If a student doesn't bring up the work from the previous day, I ask them to look at it.  I ask what we know about the molecules in a solid compared to a liquid and gas.  Students will respond that "They are packed together" or "They are barely moving" and then I ask how that affects what we can observe about solids.  Students will respond "They hold their shapes" or "they don't move around," which we re-direct into flowing.

I then inform them that today we will be focused on the transitions between solids, liquids, and gases.  I ask them to go back and log into the computers with a partner while I pass out the activity sheet.

Computer Simulation

25 minutes

As students transition onto the computers, I pass out their Exploration Sheet, which is slightly modified from the ExploreLearning site.  For the reasoning behind my modifications, please see my reflection.  I remind students that a link is available on my SchoolFusion page, or they can go to ExploreLearning.com and log in and search for the Gizmo.

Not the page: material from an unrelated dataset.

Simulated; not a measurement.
{"formula": "Ti4Ir2O", "space_group": "Fd-3m", "property": "surface energy and work function", "of": {"face": "(1 1 1)", "terminations": ["Ti3O, with Ir at 1.00 Å beneath it as cut", "Ir, with 3 Ti at 0.29 Å beneath it as cut"]}, "method": {"name": "r²SCAN on a slab", "program": "dft", "known_error": "In our r²SCAN tests on four faces of Fe and Ni, work functions were 0.25 to 1.0 eV too low, and Fe's mean surface energy matched measurement; other magnets' are untested."}, "notes": ["The slab was started in the crystal's magnetic order, and no other was tried at the face.", "The surface stress is rough: in our test on one face of a metal, it went from 0.8 to 1.9 N/m with the mesh and the thickness.", "The cut breaks 25.7 Ti–Ir (2.57 to 3.02 Å), 25.7 Ti–Ti (3.03 to 3.11 Å), 10.3 Ir–Ir (2.99 Å) and 5.1 Ti–O (2.16 Å) bonds per nm², for the two new faces together.", "The slab's two sides differ, so its energy and stress are their means, and any pair of numbers is in the order of the terminations.", "The slab is bare and stoichiometric. A learned potential (PET-OMat) chose its cut and starting positions, from which r²SCAN relaxed it, with its middle held. A reconstruction may have been missed, and no other thickness was tried.", "The values leave out spin–orbit coupling."], "caution": "The crystal's structure or ground state is in some doubt; see the notes after the results.", "values": {"mean_surface_energy_J_per_m2": 2.3, "work_function_eV": [2.94, 3.99], "mean_tensile_surface_stress_averaged_over_directions_N_per_m": 2.5, "outer_atoms_move_out_from_slab_middle_A": [{"O": -0.4, "Ti": -0.09}, {"Ir": -0.17}]}, "structure": {"origin_choice": 2, "cell": {"a": 11.614}, "sites": [["Ti", "16c", 0, 0, 0], ["Ti", "48f", 0.442, 0.125, 0.125], ["Ir", "32e", 0.2161, 0.2161, 0.2161], ["O", "16d", 0.5, 0.5, 0.5]], "relaxed_in": "r²SCAN", "starting_structure": "a guess, made by putting other elements into another crystal's structure, and relaxing or resizing it with learned potentials", "slab": {"atoms": 56, "thickness_A": 13.4, "surface_cell": {"a": 8.21, "b": 8.21, "gamma": 120.0}}}, "ground_state": {"method": "r²SCAN", "program": "dft", "energy_above_hull_meV_per_atom": 0, "magnetic_order": "ferromagnetic", "kind_of_order_is_decided_in_this_method": false}, "notes_on_the_results": {"notes": ["Another cut of this face gives 2.25 J/m², as the mean of its two sides.", "The remaining notes are on the crystal's structure and ground state.", "The magnetic order is undecided, since the lowest states are too close to rank with confidence. DFT often gives a metal weak moments that the real one lacks, so this one's may not be real."]}, "run_times": {"this_property": ["The learned potential PET-OMat, first guess at the structure, which DFT may not use (28 atoms): 7 s on 4 vCPUs (Intel Xeon).", "The learned potential PET-OMat, screening and relaxations of candidate slabs, 3 runs (at most 96 atoms): from 42 s (1 face) to 1.8 min (4 faces) on 16 vCPUs, summing to 3.2 min.", "r²SCAN relaxation in a fixed cell, 5 runs (spin-polarised, cell with vacuum): from 2.7 min (56 atoms, 25 k-points, 6 steps) to 11 min (56 atoms, 25 k-points, 7 steps) on 16 vCPUs, summing to 36 min.", "r²SCAN single point, 11 runs (spin-polarised): from 1.7 min (56 atoms, 49 k-points, cell with vacuum) to 10 min (28 atoms, 560 k-points) on 16 vCPUs, summing to 51 min.", "Together these used 24 vCPU-hours.", "These runs were for 5 cuts of its faces together."]}}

While the computer is logging in, I remind students they can complete Section 1: Comparing Phase Changes from what they had done the previous day.

As students progress, I am circulating the room to answer questions and help keep them on task.  I quiz the students about what they are seeing, as many students don't identify the block in Activity A as ice, so I make sure they recognize it as they move on.

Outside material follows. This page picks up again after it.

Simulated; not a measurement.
{"material": "Hf0.5Zr0.5O2 with Y on 6.25% of the cation sites, compensating vacancies on 1.56% of the O sites and uncompensated vacancies on 3.12% of the O sites, stress-free", "series": ["Hf0.5Zr0.5O2 with 2 Y on cation sites, 1 anion vacancy and n uncompensated anion vacancies, in a cell of 32 formula units, stress-free: the number n changes", "Hf0.5Zr0.5O2 with 2 X on cation sites, 1 anion vacancy and 2 uncompensated anion vacancies, in a cell of 32 formula units, stress-free: the element X changes", "Fluorite oxides with 2 Y on cation sites, 1 anion vacancy and 2 uncompensated anion vacancies, in a cell of 32 formula units, stress-free: the host changes"], "method": "Plane-wave PAW DFT in our DFT code, with static nuclei, in a neutral periodic cell of 32 formula units, Hf15Zr15Y2O61. Structures were searched with the learned potential PET-MAD, which also proposed the steps, and relaxed on r²SCAN+rVV10's forces at the k-point (¼, ¼, ¼). Values in r²SCAN, PBEsol and LDA are each relaxed again in that functional, on its own lattice, and HSE06's are single points on the r²SCAN+rVV10 structures. Energies, gaps and charges are taken on four k-points that include Γ, after a search for lower electronic states, which also tries spin in the main method, and in the others if the gap is narrow. A gap is between the last filled and the first empty level there, a defect's included. The smooth cutoff is centred at 570 eV, or 510 eV in HSE06. The cell's edges are free and its angles held. The polar phase's long axis is a, its polar and spacer layers alternate along b, and its polar axis is c. Space groups are those of the pure oxides. The starting state was tested for a plateau by relaxing its atoms further, towards 0.001 eV/Å, and then its cell if they moved, and any fall of over 0.5 meV per formula unit was kept. The reversed states and any minimum on a route weren't tested so. The cations are in one fixed quasi-random arrangement. Coordinations are Hoppe's effective ones, with their weighted bond lengths. The dopants' and vacancies' sites aren't searched again in the reversed state, so it can differ in energy. Uniform reversal is a climbing elastic band on which the rows of anions along c are held in step, as is the ions' net shift along a and b. The atoms are otherwise free. A barrier is its top over the starting state. That top wasn't tested for a second unstable direction, so a lower way may lie beside it. The polarisation is half the charge that a reversal moves along c, by Berry phases. Those phases, and the images' and the reversed state's energies, are at (¼, ¼, ¼). The steepest slope is the field along c at which the band's own path would run downhill throughout. Nothing is relaxed in a field, so it only estimates the intrinsic coercive field. Real films switch by nuclei and moving walls, at lower fields. The free path holds no atoms, and its barrier depends on the cell's size. It was searched with PET-MAD, on which its way between the saddles rests. The other methods have only the saddle that is highest in the main one. PET-MAD would relax an uncompensated vacancy as a charged one, so it searched with those filled, and DFT refined the summits with them empty. So a path that begins at such a vacancy wasn't looked for.", "known_errors": ["The checks against measurements give mean differences, for r²SCAN+rVV10 unless another method is named. Our marks were set beforehand. A value's is in brackets, and changes between compositions or stresses have to be within 50% of their size, with 80% going the right way.", "The polarisation by the tetragonal route, against spontaneous ones inferred from Y-doped HfO2 films: 12% off on 3 values (mark 20%). This met our marks.", "That polarisation, against √3 times the remanent one of (111) HfO2 films with Ce, Y or Zr: 2.1 times as large on 5 values (mark 20%); the changes are 46% off; 2 of 2 go the right way. This missed our marks. A remanent value counts only the part of a film that is polar and switches.", "The steepest slope of a uniform reversal's energy against its polarisation, on the route where it's least, against the coercive fields along c of (111) HfO2 films with Ce, Y or Zr: 7.7 times as large on 5 values (mark 50%). This missed our marks. Films switch by nuclei and moving walls.", "Barriers have no measured values. Other dopants weren't checked, nor the effects of vacancies or strain.", "VASP's r²SCAN+rVV10 differs by 4% on 22 barriers (of 74 meV per formula unit on average).", "In undoped crystals, on 24 barriers (of 106 meV per formula unit on average), the differences from the RPA are 5% for r²SCAN+rVV10, 7% for r²SCAN, 5% for PBEsol, 9% for LDA and 12% for HSE06.", "In 49 random cases, a repeat from another seed changed the uniform barriers by 1.5% on average, and 36 meV per formula unit at most (and 12 more had a value in only one of the two runs). The free path is searched twice, the second time harder, and the lower sound one is kept. In those repeats, which had one search each and their own starting states, its barriers differed by 10.1% on average, and 42 meV per formula unit at most (and 2 more had a value in only one of the two runs), so a lower path may remain.", "Our DFT code warns that the Berry phases' mesh is coarse, but 2×2×4 k-points changed 15 polarisations by 0.3% at most.", "Another quasi-random arrangement of the dopants changed 48 uniform barriers by 11% on average, and 37 meV per formula unit at most."], "doubts": ["Some of these results are doubtful; see the notes after them."], "starting_state": {"r²SCAN+rVV10": {"a_b_c_A": [5.26, 5.053, 5.077], "volume_per_cation_site_A3": 33.74, "by_element": {"Y": {"coordination": 6.3, "bond_A": 2.255, "bader_charge_e": 2.23}, "Hf": {"coordination": 6.5, "bond_A": 2.128, "bader_charge_e": 2.66}, "Zr": {"coordination": 6.3, "bond_A": 2.138, "bader_charge_e": 2.59}, "O":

Activity A is concerned with how temperature and molecular motion changes at the melting point of water.  Students can observe that while the temperature is not changing, the molecules go from the slow-moving, connected solid state into the liquid state with increased motion.

Activity B where students model the effect of temperature on the freezing of water is a direct analog to the lab we will be doing in two days with Vernier probe ware.  Students may repeat this section, as they are surprised the temperature levels out while the ice is melting.

In Activity C, students will observe the behavior of the water particles as they heat and boil the water.  After doing parts A and B, they are no longer surprised at the temperature plateau, but may not realize that you can continue to heat steam.

Finally, in part D, students directly observe how temperature correlates with the speed of the water molecules.  They finish this section with explaining the direct relationship between temperature and molecular speed.

As students finish, or when there is 5 minutes left in the period, I ask all the students to log out and return to their tables at the front of the room.


4 minutes

When students return to the front of the room, we don't have much time left.  However, I want to cement the last piece of the activity in their head.  I ask them "Which state of matter for water has the fastest moving particles?" and call on a student with a raised hand.  Two possible responses occur:

  • The gas
  • The hottest

If I get the latter response, I follow up with "Which state is hottest?"

Now that we've identified it as a gas, I ask "How do we know steam has the fastest moving particles?"

Students will respond with either:

We can measure the temperature, and it was hottest


Particles in a gas always move faster than in the liquid or solid phase

I remind students to turn in their paper as they leave.  This is a particularly well done student example.  The student is detailed throughout, and precise in what they observe and why they believe it is happening.

At this point in the semester, the students have acclimated to using the simulations in lieu of notes.  Coupled with the PhET sim the previous day, students did very well on their explorations.  The quiz two days later showed strong understanding of the differences in motion between the particles in a solid, liquid and gas of the same substance.